Thursday, November 4, 2010

The Pain of the Past.....


Wow I have had a rough few days emotionally.  I recently had a situation bring me back to that crippling place of the mental abuse I suffered as a child.  It brought back all the bitterness & pain in a flood of emotions.  I found myself very angry and lashing out as well as in tears.  Part of my anger was realizing I hadn't completely gotten over all I endured.  I also wanted to be in denial that what angered me was not the situation, but the emotional state it put me in.  I thought I was past letting the things of the past cripple me.  It brought me back to the old person in me I hated, that allowed emotions to dictate her state of being.

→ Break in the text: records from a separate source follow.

## BiCsO2 [P21/c]
r2SCAN+rVV10 results
bulk modulus: 35 GPa

## VMo3Si8 [P4/mmm]
DFT (r2SCAN) results
bulk modulus: 208 GPa

## FeWB [Pnma]
DFT (PBE) results
bulk modulus: 312 GPa

## europium pyrosilicate (Eu2Si2O7) [C2/m]
DFT (r2SCAN) results
bulk modulus: 134 GPa

## AuLaS2 [P21/c]
DFT (r2SCAN) results
bulk modulus: 44 GPa

## Nd4As3H3 [I-43d]
r2SCAN+rVV10 results
bulk modulus: 75 GPa

## PtLaB [P213]
DFT (r2SCAN) results
bulk modulus: 132 GPa

## CrCsTe2 [R-3m]
r2SCAN+rVV10 results
bulk modulus: 37 GPa

## BeMoO4 [P3121]
r2SCAN+U results
bulk modulus: 16 GPa

## Ba3Ti3O12B2 [P31m]
DFT (r2SCAN) results
bulk modulus: 120 GPa

## Ni3CdS4 [Pm-3n]
DFT (r2SCAN) results
bulk modulus: 113 GPa

## EuLiSb [P63/mmc]
r2SCAN+rVV10 results
bulk modulus: 38 GPa

## O3-lithium chromite
r2SCAN+U results
bulk modulus: 138 GPa
lab value: bulk modulus = 161 GPa

## Ir2B3 [R-3m]
DFT (r2SCAN) results
bulk modulus: 300 GPa

## Mn11SiO24 [P2]
r2SCAN+U results
bulk modulus: 236 GPa

## RhGdH2 [P4/mmm]
DFT (r2SCAN) results
bulk modulus: 121 GPa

I had my weigh in this a.m. that only compounded my emotionally raw state.  I found myself going into the weigh in with NO confidence at all, in having lost any weight.  Partly due to having hit the weights hard, but also having had such an emotional past few days.  For the 1st time since starting my weight loss, I found myself completely devastated on the scale.  As I saw the 2 pound weigh gain, I began to cry uncontrollably for the 1st time on the scale.  I just could NOT hold back.

Now comes the challenge!  I have to take all this raw emotion and figure out how to continue forward.

II Corinthians 4:17"For our light affliction, which is but for a moment, worketh for us a far more exceeding and eternal weight of glory."  Psalm 37:17  "The righteous cry and the LORD hears, And delivers them out of all their troubles."